The short answer is no. Owning a property in your own name and then renting it to yourself is not going to go down well with the Australian Taxation Office (ATO).
The longer answer is maybe because of something called “at arm’s length”. We will discuss this later. But first let’s look in more detail about owning the property in your own name and renting it to yourself.
Owning the property in your own name
The ATO will look at the purposes of transactions and will consider you owning and living in a property to be a personal expense (this is an important concept to understand).
It’s not considered to be a business expense or an income-producing expense. These are what make things tax-deductible.
However purchasing an investment property and renting it out to someone else will generate real income and thus will be tax-deductible. Just like a business would need to pay their business expenses in order to make a profit (and claim those expenses) you would then be able to claim a variety of tax-deductions.
Personal expenses
Renting a property from yourself and to yourself is going to be a personal expense no matter which way you try and spin it. The ATO is going to see that as a personal expense and you’re highly likely to get audited.
I do suggest that you go and see a professional tax accountant about this, and they can discuss it with you in more detail.
At arm’s length
“At arm’s length” is a clause that people have used to rent properties to themselves in a roundabout way. I highly recommend that you speak to a tax accountant before doing this. Please note that the following information is for general educational purposes only.
The term “at arm’s length” is not clearly defined. It essentially means that if the person renting the property and the person they’re renting it to are at arm’s lengths to each other.
I say “some” situations and I say “can” be legal because every situation is different.
Trust structures and beneficiaries
You would firstly need to own the property in a trust structure. You would be a beneficiary of that trust. This means that if money comes in then you — as a beneficiary — could pay yourself. The trust would then lease the property to a company. You may choose to be the director of that company.
Ultimately the trust would be leasing to a company as opposed to you leasing to yourself. This is why, in some situations, this can work. But again I say “some” situations. Obviously this is a very complicated area of tax law. Please seek financial advice.
Why would you want to rent your own investment property?
On the surface it sounds great.
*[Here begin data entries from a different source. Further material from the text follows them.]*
Calculated properties

compound  space group  case  method  remark  result
iron silicide FeSi₂  P4/mmm  [100] axis strained uniaxially by -1.5%  DFT-PBE  -  density of states within about 0.2 eV of the Fermi level 0.368 states/eV per atom; mean Fermi velocity 2.377 10⁵ m/s; energy relative to the unstrained cell 2.798 meV/atom; uniaxial stress, positive in tension -4.703 GPa
Ni4Bi3Sb  P-6m2  -  MACE-MPA-0 (machine-learned potential)  -  formation energy -0.09 eV/atom
ScGa2AlO6  R3  -  SevenNet-l3i5+D3(BJ) (machine-learned potential)  -  lowest optical phonon at the zone centre (negative if imaginary) 166.8 cm⁻¹
SrIn₂Al₂ intermetallic  Imm2  -  PBE+SOC  doubtful: it includes the strain energy of another functional's geometry  formation energy -0.24 eV/atom
LaScO3  P3m1  at 8 GPa  AM05  doubtful  hole mass (harmonic mean over directions) 2.157 m_e
HfZrGe2O8  Cm  on the lattice of HfZrTi2O8  DFT (r2SCAN)  -  static dielectric constant 14.3
scandium indium gallium nitride ScIn₃Ga₂N₆  Cm  using the ScIn₃Al₂N₆ cell parameters  BLYP  -  mean electron effective mass 0.15 m_e
brownmillerite Sr2In2O5  Ima2  -  DFT (LDA)  -  computed smallest direct gap 0.953 eV
Ni8GeSi3  Imm2  at 2 GPa  DFT-PBEsol  -  longest distance from Ni to its first shell of neighbours 2.613 Å; change in volume -0.895 %
BaHfO2  R3m  -  DFT-PBEsol  -  formation energy -2.36 eV/atom
CdMgSSe  Pmm2  -  DFT (r2SCAN)  -  mean electron effective mass 0.20 m_e
Ti3SiO8  C2/m  on the lattice of Ge3SiO8  DFT (r2SCAN)  -  hole mass (harmonic mean over directions) 1.984 m_e
SiC  P63/mmc  -  DFT-PBEsol  -  density of states within about 0.2 eV of the Fermi level 0.118 states/eV per atom; energy relative to the P3m1 structure 707.7 meV/atom
GeO₈Si₃  P312  -  DFT-PBE  -  computed band gap 4.24 eV
PtCo11  Pmm2  at 10 GPa  DFT-PBEsol  -  lattice constant a 2.484 Å; lattice constant b 11.86 Å; lattice constant c 4.249 Å; density 11.19 g/cm³; mean distance to the nearest neighbour 2.396 Å; mean distance from the Pt site to its 12 nearest neighbours 2.498 Å
NiPtAu₂ intermetallic  P6̄m2  -  DFT (LDA)  -  density of states within about 0.2 eV of the Fermi level 0.991 states/eV per atom; mean Fermi velocity 3.388 10⁵ m/s; spin polarisation near the Fermi level -41.57 %; largest spin moment on one atom 0.289 μB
Calculated properties

compound & symmetry & case & functional & remark & result \\
\hline
TaFe2Ni9 & P4/mmm & - & r²SCAN & - & lattice parameter a 3.562 Å; unit cell dimension c 10.64 Å \\
MoZr$_{2}$Si$_{2}$ & P4/mbm, tetragonal & C-on-Si substitution, 1 of 12 replaced & r²SCAN & - & near-Fermi-level density of states (DOS, window half-width ≈ 0.4 eV) 0.360 states/eV per atom \\
RuWGe$_{2}$ & Fm$\bar{3}$m, cubic & (110) slab, 6.5 Å thick & r²SCAN & - & near-Fermi-level density of states (DOS, window half-width ≈ 0.2 eV) 0.874 states/eV per atom \\
Cd$_{3}$PbSe$_{3}$Te & Pmm2, orthorhombic & - & HSE06 & - & lattice parameter a 4.489 Å; b-axis lattice constant 9.167 Å; unit cell dimension c 6.449 Å \\
Al$_{3}$Ga$_{4}$ZnCa$_{2}$ & P$\bar{4}$m2, tetragonal & neutral Ca monovacancy, supercell of 30 atoms & r²SCAN+D3(BJ)-ATM & - & near-Fermi-level density of states (DOS, window half-width ≈ 0.4 eV) 0.240 states/eV per atom \\
TbSeO3Cl & Pnma & (010) surface, 3.5 Å film & r²SCAN & - & net magnetization 1.00 μB per atom \\
Ta4Pt4Si3Ge & Cm & - & r²SCAN & - & mean Ge–neighbor distance (11 nearest neighbors) 2.787 Å; mean Si–neighbor distance (11 nearest neighbors) 2.776 Å \\
AlNaP$_{2}$Se$_{6}$ & - & neutral Na monovacancy in a sheet, supercell of 40 atoms & r²SCAN & - & vacuum work function 6.40 eV \\
PdMgF$_{4}$ & Cmmm, orthorhombic & - & GGA-PBEsol & - & V/N 12.4 Å^3/atom \\
TlBaAs & P3m1, trigonal & - & MGGAC & doubtful & electron effective mass 0.56 m_e \\
barium magnesium tantalate & P$\bar{3}$m1, trigonal & Mo-on-Ta substitution, 1 of 6 replaced & DD-RSH-CAM & doubtful: differences from other cells or methods may come from unequal k-meshes, smearings or other settings & maximum spin magnetic moment on a single atom 0.594 μ_B \\
AgAu$_{2}$SrGe & Imm2, orthorhombic & (010) slab, 9.0 Å thick & AM05 & - & near-Fermi-level density of states (DOS, window half-width ≈ 0.2 eV) 0.409 states/eV per atom \\
ordered Al$_{0.75}$Ga$_{0.25}$P$_{0.25}$As$_{0.5}$Sb$_{0.25}$ & P1, triclinic & - & GW (G0W0 from r²SCAN) & - & calculated energy band gap 1.77 eV \\
ordered Sn$_{0.5}$Ge$_{0.5}$Se & P2$_{1}$/c, monoclinic & ultrathin sheet, layer number N = 1 & r²SCAN & - & E$_{vac}$ − E$_{CBM}$ 3.26 eV \\
Tl$_{2}$Pd$_{3}$SeS & R3m, rhombohedral & - & PET-OMAD-S (machine-learned potential) & - & formation energy -0.37 eV atom⁻¹ \\
Ga$_{2}$AgSe$_{4}$ & P$\bar{4}$2m, tetragonal & Li-on-Ag substitution, 1 of 4 replaced & GGA-PBEsol & - & substitutional energy -1.60 eV \\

Calculated properties

With optB88-vdW//PBE0-D3(BJ), we obtain for the gas-phase reaction PtO2 → Pt + O2 (remark: not checked against measurements; spin-orbit coupling is treated only roughly; a ground state's spin is unsure) a reaction enthalpy at 298 K of 388.5 kJ/mol.

With PBE0-D3(BJ), we obtain for the gas-phase reaction cyclo[C(CH2CH3)CH2CH2CH2CH2CH] → cyclo[C(CH2CH3)CHCH2CH2CHCH] + H2 (remark: not checked against measurements) a reaction enthalpy at 298 K of 126.6 kJ/mol and a ΔrS at 298 K, 1 bar of 127 J/(mol K).

With CCSD(T)//PBE0-D3(BJ), we obtain for the gas-phase reaction Ti(CH3)Cl3 → TiCl3 + CH3 a reaction enthalpy at 298 K of 226.5 kJ/mol.

Calculations on the gas-phase reaction CH3CH(CH3)NC(CH3)NC(CH3)CH3 → CH3CH(CH3)NCCH2 + CH3C(CH3)NH with rev-vdW-DF2//PBE0-D3(BJ) (remark: not checked against measurements) yield a reaction enthalpy at 298 K of 124.0 kJ/mol.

| Crystal | System | Functional | Remark | ¹⁷O quadrupolar coupling constant C_Q [MHz] | EFG tensor asymmetry |
|---|---|---|---|---|---|
| low-density amorphous InGaZnO4 (4.75 g/cm³) | O atom (of a hydroxyl; neighbours Ga at 1.87 Å (which has 4 O), In at 2.21 Å (6 O); H at 0.964 Å; 0.96 Å from the defect) at interstitial H (charge +1; as a hydroxyl; nearest metals Ga at 2.4 Å, In at 2.7 Å, Ga at 3.3 Å, Zn at 3.5 Å and Ga at 3.7 Å) | r²SCAN | such values missed their lab check; a learned potential made the glass; the sign means little, as η is near 1 | 7.46 | 0.92 |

K2NaInBr4 [P2/m] by r2SCAN+rVV10 -> conduction-band effective mass 0.63 m_0
MgIn2S4 [R-3m] by r2SCAN+rVV10 -> conduction-band effective mass 0.21 m_0
LiBa4Np3O12 [Im-3m] by DFT-r2SCAN -> conduction-band effective mass 31.00 m_0
LaCeO2Br2 [P4mm] by r2SCAN+rVV10 -> conduction-band effective mass 4.40 m_0
PtH14C10O4 [P-1] by r2SCAN+rVV10 -> conduction-band effective mass 3.60 m_0
RaVF6 [C2/m] by r2SCAN+U -> conduction-band effective mass 13.00 m_0
AgC3O4N [Pbca] by DFT-r2SCAN -> conduction-band effective mass 7.30 m_0
chrysoberyl-type beryllium chromite by r2SCAN+U -> conduction-band effective mass 3.80 m_0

Calculated properties

Task: estimate the DFT (PBE) result for Bi replacing Sn (Bi_Sn) in PbSeSnTe (R3m) (1 out of 7) (remark: doubtful: the cells may differ in a second way, such as a distortion that only some of them made, so their differences needn't come from the stated change).
Answer: calculated max. energy gap near EF 0.299 eV

Q: What does hybrid DFT (HSE06) give for SeTeW (P-6m2)?
A: The calculated max. energy gap near EF is 0.832 eV and the calculated gap between the highest occupied and lowest unoccupied levels is 0.832 eV.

We can rent out our property and claim all of these expenses to get a tax refund. That sounds great, doesn’t it?
But when you do the figures it doesn’t always work out like this. Renting the property to yourself may actually place you in a worse situation than if you claimed it as your personal place of residence and simply paid the mortgage and associated expenses.
Negative gearing benefits
Consider this situation.
When I’m renting the property to myself I am paying rent. Rent is not a tax-deductible expense. But now I am receiving rent — which is considered income — and I now need to pay tax on that income. I’m still paying tax on that income even if I claim my expenses.
So I’ve paid tax to get it. I’m then sending it to myself and I’m going to have to pay tax on it again.
This would only work if the expense and depreciation of the property were greater than the income. I would then have a loss that I could claim back against my tax. But this is not possible when the property is owned by a trust and the company is leasing the property.
You can’t get the negative gearing benefits that you get when you own a property yourself when you own a property in a trust structure.
This is true even if you own it in a trust and you’ve got a company that is paying that trust. Your expenses are greater than your income and you want to get a tax refund.
But it’s a trust that owns the property. You’re a beneficiary. You don’t own the property. The trust owns it.
The negative gearing benefits that come with owning a property in your own name don’t exist under a trust. Therefore the whole tax advantage of renting a property to yourself falls by the wayside.
In conclusion
There are some rare circumstances where it is going to be beneficial for you to rent the property to yourself. But these are very rare circumstances.
I do not suggest that you try and do any of this yourself. Tax laws are always changing. Speak with a professional who understands the tax laws and get them to advise you. Renting your own investment property is somewhat of a grey area and it could change into the future.